The 5-0 rejection was all the bitterer for the administration because four of the five commissioners who lead the agency were appointed by President Trump, and three are Republicans.
As proposed, the rule aimed to improve the resilience and stability of the electrical grid. Citing some electricity problems that struck during the “polar vortex”-induced cold snap of 2014, Secretary of Energy Rick Perry proposed that utility companies should pay coal and nuclear plants to keep weeks of extra fuel on hand.
The Department of Energy, which Perry leads, doesn’t have the power to force utilities to follow such a rule itself. But the Federal Energy Regulatory Commission, or FERC, is charged by Congress with regulating interstate electricity sales and some power utilities. Perry asked FERC’s five commissioners to adopt his proposed rule within 60 days.
The plan was always controversial. Critics argued that Perry’s bailout would harm natural-gas plants, slow the growth of solar and wind energy, and introduce new and costly distortions to U.S. energy markets.

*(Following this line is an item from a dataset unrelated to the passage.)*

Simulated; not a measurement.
{"formula": "Sc2Mg2AuCd3", "space_group": "P-4m2", "property": "Bader charges", "method": {"name": "r²SCAN, with Bader's analysis of the density", "program": "our DFT code", "known_error": "In our tests on over 100 crystals, our DFT code's and VASP's mean charges of an element differed by 0.01 e in the median, and by about 0.3 e at most, in perchlorates, where our DFT code's match a calculation with all the electrons."}, "notes": ["Sites are numbered by element in the order of the structure's list, and are given only where an element's atoms differ by 0.05 e or more.", "A Bader charge is not an oxidation state: in a salt it's usually smaller, and in an alloy it also counts how the atoms share the space.", "Our own script averages the atoms' charges, and gives any maximum of the density on a bond between two like atoms of a non-metal or metalloid to those atoms.", "Electrons between the atoms, as in an electride, count as an atom's unless the density has a maximum there.", "The values leave out spin–orbit coupling."], "values": {"mean_charges_e": {"Sc": 1.47, "Mg": 1.54, "Au": -2.16, "Cd": -1.29}, "charges_of_unlike_sites_e": {"Cd1": -1.23, "Cd2": -1.42, "Cd3": -1.22}, "mean_basin_volumes_Å3": {"Sc": 12.4, "Mg": 6.5, "Au": 33.5, "Cd": 29.8}}, "structure": {"cell": {"a": 4.852, "c": 6.829}, "sites": [["Sc", "2g", 0, 0.5, 0.2385], ["Mg", "2g", 0, 0.5, 0.7564], ["Au", "1a", 0, 0, 0], ["Cd", "1b", 0.5, 0.5, 0], ["Cd", "1c", 0.5, 0.5, 0.5], ["Cd", "1d", 0, 0, 0.5]], "relaxed_in": "r²SCAN", "starting_structure": "a calculated one from the Open Quantum Materials Database"}, "ground_state": {"method": "r²SCAN", "program": "our DFT code", "energy_above_hull_meV_per_atom": 0, "magnetic_order": "none"}, "run_times": {"this_property": ["Our DFT code, r²SCAN single point with Bader charges (8 atoms, 500 k-points): 14 s on 4 vCPUs (AMD EPYC)."]}}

They also doubted the logic of the rule, saying that power plants rarely went down because they didn’t have enough fuel on hand. The Rhodium Group, an economics-research firm, found that only 0.00007 percent of U.S. power-outage hours between 2012 and 2016 were caused by a lack of available fuel.
Energy economists and environmental groups also maintained the rule would effectively subsidize carbon-dioxide pollution, which causes global warming. “Doing nothing [about climate change] is already not merited by economics,” Michael Greenstone, a professor of economics at the University of Chicago, said in October. “This is like doubling down.”